The story was told by switching between the present and various points in the past. It covered Anna's trial, her becoming friends with Elise, the vacation before the murder, the discovery of the body, and aftermath of the discovery. I love nonlinear narratives, but it's also a device that's very easy to screw up with. Luckily, Dangerous Girls pulled it off well.
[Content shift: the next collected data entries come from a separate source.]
Calculated properties

WSe3 (Pm-3m, no. 221) | GGA-PBE | density: 5.796 g/cm³ | mean distance to the nearest neighbour: 2.470 Å | lattice constant a: 4.940 Å | mean distance from the Se site to its 2 nearest neighbours: 2.470 Å
TiHfSr2O6 (P4mm, no. 99) | GGA-PBE | density: 6.234 g/cm³ | lattice constant a: 4.042 Å | lattice constant c: 8.114 Å | mean distance from the Hf site to its 6 nearest neighbours: 2.057 Å
Ta4NbC5 (R-3m) | r²SCAN | density: 13.03 g/cm³ | mean distance to the nearest neighbour: 2.230 Å | lattice constant a: 3.161 Å | lattice constant c: 38.72 Å | mean distance from the Nb site to its 6 nearest neighbours: 2.248 Å
Hf2Ta3C5 (C2/m, no. 12) | GGA-PBE | density: 13.64 g/cm³ | mean distance to the nearest neighbour: 2.251 Å | lattice constant a: 10.14 Å | lattice constant b: 4.548 Å | lattice constant c: 7.164 Å | β of the conventional cell: 135.0 °
BiNaS2 (R-3m, no. 166) | GGA-PBE | density: 5.034 g/cm³ | mean distance to the nearest neighbour: 2.878 Å | lattice constant a: 4.069 Å | lattice constant c: 20.44 Å | mean distance from the Na site to its 6 nearest neighbours: 2.952 Å
Li2SbTaO6 (R3, no. 146) | GGA-PBE | density: 5.840 g/cm³ | mean distance to the nearest neighbour: 2.003 Å | lattice constant a: 5.283 Å | lattice constant c: 14.56 Å | mean distance from the Sb site to its 6 nearest neighbours: 2.022 Å
rock-salt SnSe (Fm-3m, no. 225), -1% biaxial strain in the (001) plane | GGA-PBEsol | density: 6.376 g/cm³ | mean distance to the nearest neighbour: 2.941 Å | shortest distance from Sn to its first shell of neighbours: 2.941 Å | longest distance from Sn to its first shell of neighbours: 2.975 Å | strain normal to the (001) plane: 0.153 % [experiment: unstrained SnSe (orthorhombic, Pnma): density = 6.179 g/cm³ (300 K)]
B2 NiAl (Pm-3m) | GGA-PBE | density: 5.876 g/cm³ | mean distance to the nearest neighbour: 2.505 Å | lattice constant a: 2.893 Å | mean distance from the Ni site to its 8 nearest neighbours: 2.505 Å [experiment: density = 5.86 g/cm³, a = 2.881 Å (B2)]
Lu2SSe2 (P-6m2, no. 187) | GGA-PBE | density: 6.344 g/cm³ | mean distance to the nearest neighbour: 2.717 Å | lattice constant a: 4.280 Å | lattice constant c: 8.909 Å | mean distance from the Lu site to its first shell of neighbours: 2.788 Å
SnCuCsN2 (P-4m2, no. 115) | GGA-PBEsol | density: 5.823 g/cm³ | mean distance to the nearest neighbour: 2.345 Å | lattice constant a: 3.761 Å | lattice constant c: 6.917 Å | mean distance from the Cu site to its 4 nearest neighbours: 2.177 Å
Sr3P4 (Fdd2, no. 43) | GGA-PBEsol | density: 3.649 g/cm³ | mean distance to the nearest neighbour: 2.572 Å | lattice constant a: 14.14 Å | lattice constant b: 17.20 Å | lattice constant c: 5.790 Å | mean distance from the P site to its first shell of neighbours: 2.252 Å [experiment: a = 14.3, b = 17.372, c = 5.839 Å (on the paper's own axes)]
Ag3PO3 (R3c) | GGA-PBEsol | density: 7.232 g/cm³ | mean distance to the nearest neighbour: 1.910 Å | lattice constant a: 7.958 Å | lattice constant c: 10.11 Å | mean distance from the P site to its 3 nearest neighbours: 1.581 Å
CdSnO2 (P4/nmm, no. 129) | rev-vdW-DF2 | density: 6.641 g/cm³ | mean distance to the nearest neighbour: 2.241 Å | lattice constant a: 4.053 Å | lattice constant c: 8.011 Å | mean distance from the Cd site to its 4 nearest neighbours: 2.223 Å
Nb4TaC5 (C2/m, no. 12) | GGA-PBEsol | density: 9.260 g/cm³ | mean distance to the nearest neighbour: 2.211 Å | lattice constant a: 10.43 Å | lattice constant b: 3.142 Å | lattice constant c: 7.703 Å | β of the conventional cell: 119.5 °
InGaO2 (Cmmm) | GGA-PBE | density: 4.692 g/cm³ | mean distance to the nearest neighbour: 2.018 Å | lattice constant a: 9.723 Å | lattice constant b: 9.947 Å | lattice constant c: 3.170 Å | mean distance from the In site to its 4 nearest neighbours: 2.753 Å
Mg5S3SeTe (R3m, no. 160) | GGA-PBEsol | density: 2.799 g/cm³ | mean distance to the nearest neighbour: 2.498 Å | lattice constant a: 4.135 Å | lattice constant c: 50.98 Å | mean distance from the Mg site to its 4 nearest neighbours: 2.543 Å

What I loved the most about Dangerous Girls was seeing just how easy it was for people to take pictures, conversations, and moments of your life out of context and paint pretty much any image you want of a person and their life. A goofy Halloween picture and an outburst of anger over her mother's impending death become indications of Anna's dangerous nature in the hands of a lawyer. A common saying among friends becomes a sign of Anna's lack of grief over Elise's death. It really started to make me wonder what things could be taken from my life to paint me as a criminal if I were in her situation. Despite the whole of idea of "innocent until proven guilty," everyone is so convinced of Anna's guilt almost immediately, and it seems like everyone is hunting for every scrap of "evidence" to show that their were a ton of missed signs leading up to this moment that indicated that she was a sociopath and that this was inevitable. As far as everyone is concerned before the trial even starts, Anna is guilty.
What really made the book for me was the ending and the reveal of the murderer. I guessed who it was fairly early on, but as the book went on, it really made me start to question whether I was right or not, which doesn't often happen to me. I'm normally pretty confident in my guesses, so I actually enjoyed being uncertain about a book's ending.
Overall, Dangerous Girls was a great read that I couldn't get through fast enough. I'll definitely be checking out anything else the author writes.